**Task to carry out**
Using the records below, copy every line that holds the string "tetragonal".

**Study material**
Computed values

When Hf_Sn in tetragonal rutile SnO2 (charge 0, atom: Sn with 6 O at 2.05 to 2.07 Å, 3.7 Å from the defect) is calculated with r²SCAN ΔSCF (remark: such values missed their lab check, which had only other elements), the Sn 3d binding energy shift with respect to the pristine bulk is -0.01 eV, the initial-state Sn 3d binding-energy shift with respect to the pristine crystal is -0.02 eV and the ΔEB(Sn 3d) due to final-state effects (vs. the pristine host) is 0.01 eV.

{"compound": "Ca24RhRu5O36 (calcium rhodium ruthenium oxide)", "space_group": "P-3, no. 147", "method": "r2SCAN", "remark": "the magnetic order is undecided", "maximum magnetic moment on an individual atom [Bohr magnetons]": 1.24, "Js [T]": 0.03, "energy of the lowest non-ferromagnetic order relative to the ferromagnetic state [meV per magnetic atom]": -6}
{"compound": "Ca7FeTa32O88 (calcium iron tantalum oxide)", "space_group": "C2, no. 5", "method": "r2SCAN", "remark": "the magnetic order is undecided", "maximum magnetic moment on an individual atom [Bohr magnetons]": 3.34, "Js [T]": 0.03}
{"compound": "AgSnF6 (silver tin fluoride)", "space_group": "P-1, no. 2", "method": "r2SCAN", "maximum magnetic moment on an individual atom [Bohr magnetons]": 0.62, "Js [T]": 0.00, "energy of the lowest non-ferromagnetic order relative to the ferromagnetic state [meV per magnetic atom]": -2}
{"compound": "intermetallic UFe2Al10", "space_group": "Cmcm, no. 63", "method": "r2SCAN", "remark": "the magnetic order is undecided", "maximum magnetic moment on an individual atom [Bohr magnetons]": 2.36, "Js [T]": 0.00, "absolute spin polarisation at the Fermi level [%]": 0.00}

{"compound": "Ta at the Σ11 (113)[1-10] STGB of Cu (fcc)", "system": "replacing Cu, 3.14 solute atoms per nm²", "method": "r²SCAN", "shortest Ta–Cu interatomic distance [Å]": 2.56, "net atomic charge of the Ta solute from Bader analysis [e]": 1.19, "grain boundary expansion relative to the clean boundary, measured along the boundary normal [Å]": 0.15}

Simulation summary

[SevenNet-l3i5 (machine-learned potential)] monoclinic PtPdSi2 (space group P21/m, no. 11): V/N = 15.3 Å3/atom
[rigid-ion Morse (force field)] Ca4ZnO5 (space group I4/mmm), -1.5% uniaxial strain along [001]: V/N = 12.8 Å3/atom
[GFN1-xTB (tight binding)] tetragonal GaAlAs2 (space group P-4m2, no. 115): V/N = 22.8 Å3/atom
[MACE-MPA-0+D3(BJ) (machine-learned potential)] rhombohedral RbLiTa2O6 (space group R32, no. 155): V/N = 12.5 Å3/atom
[LDA] TiVS3Se (space group P3m1) (remark: doubtful): V/N = 17.4 Å3/atom
[PBE] hexagonal WCu5 (space group P6322, no. 182): V/N = 12.8 Å3/atom
[WC] Mg2SSe (space group R-3m): V/N = 18.8 Å3/atom
[LDA] zinc blende AlAs (space group F-43m, no. 216): V/N = 22.2 Å3/atom; vs lab value: volume = 22.67 Å³/atom (diffraction)
[PET-OMat-S (machine-learned potential)] rhombohedral Ti4Co7Ge3Si3 (space group R3m, no. 160), ε_biax = -3% in the (0001) plane: V/N = 12.3 Å3/atom
[optB86b-vdW] antifluorite Ir2P: V/N = 14.5 Å3/atom; vs lab value: volume = 14.19 Å³/atom (diffraction)
[PBEsol] hexagonal Nb5C6 (space group P63/mcm, no. 193): V/N = 11.7 Å3/atom
[PBE] tetragonal PbZrO2Se (space group P4mm, no. 99), ε_biax = -2% in the (100) plane: V/N = 19.6 Å3/atom
[PBEsol] tetragonal CaSrSn2O6 (space group P4/mmm, no. 123), at 12 gigapascals: V/N = 12.4 Å3/atom
[PBEsol] monoclinic Ga4AlBN6 (space group Cm, no. 8): V/N = 10.2 Å3/atom
[rigid-ion Morse (force field)] rhombohedral BaSrTi2O6 (space group R3m, no. 160) (remark: doubtful): V/N = 12.5 Å3/atom
[PBEsol] tetragonal SrNi2As2 (space group I4/mmm, no. 139): V/N = 17.2 Å3/atom
[PBEsol] cubic GaP: V/N = 20.1 Å3/atom; vs lab value: volume = 20.24 Å³/atom (diffraction)
[MACE-MPA-0+D3(BJ) (machine-learned potential)] monoclinic CuSbBr2I2 (space group P2/m, no. 10), at 1.5 gigapascals: V/N = 29.1 Å3/atom
[PBEsol] InGa2PSb2 (space group I-4m2): V/N = 27.4 Å3/atom
[PBEsol] hexagonal Ti3Co3Si2Ge (space group P-6, no. 174), ε_biax = +2% in the (0001) plane: V/N = 13.0 Å3/atom
[r2SCAN] trigonal SnCO4 (space group P321, no. 150): V/N = 14.5 Å3/atom
[r2SCAN] tetragonal Ag2InTaO5 (space group P4mm, no. 99): V/N = 14.4 Å3/atom
[PBEsol] trigonal MgHgZnO3 (space group P3m1, no. 156): V/N = 13.4 Å3/atom
[PBEsol] tetragonal EuCaTi2O6 (space group P4/mmm, no. 123): V/N = 11.5 Å3/atom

**Worked solution**
When Hf_Sn in tetragonal rutile SnO2 (charge 0, atom: Sn with 6 O at 2.05 to 2.07 Å, 3.7 Å from the defect) is calculated with r²SCAN ΔSCF (remark: such values missed their lab check, which had only other elements), the Sn 3d binding energy shift with respect to the pristine bulk is -0.01 eV, the initial-state Sn 3d binding-energy shift with respect to the pristine crystal is -0.02 eV and the ΔEB(Sn 3d) due to final-state effects (vs. the pristine host) is 0.01 eV.
[GFN1-xTB (tight binding)] tetragonal GaAlAs2 (space group P-4m2, no. 115): V/N = 22.8 Å3/atom
[PBE] tetragonal PbZrO2Se (space group P4mm, no. 99), ε_biax = -2% in the (100) plane: V/N = 19.6 Å3/atom
[PBEsol] tetragonal CaSrSn2O6 (space group P4/mmm, no. 123), at 12 gigapascals: V/N = 12.4 Å3/atom
[PBEsol] tetragonal SrNi2As2 (space group I4/mmm, no. 139): V/N = 17.2 Å3/atom
[r2SCAN] tetragonal Ag2InTaO5 (space group P4mm, no. 99): V/N = 14.4 Å3/atom
[PBEsol] tetragonal EuCaTi2O6 (space group P4/mmm, no. 123): V/N = 11.5 Å3/atom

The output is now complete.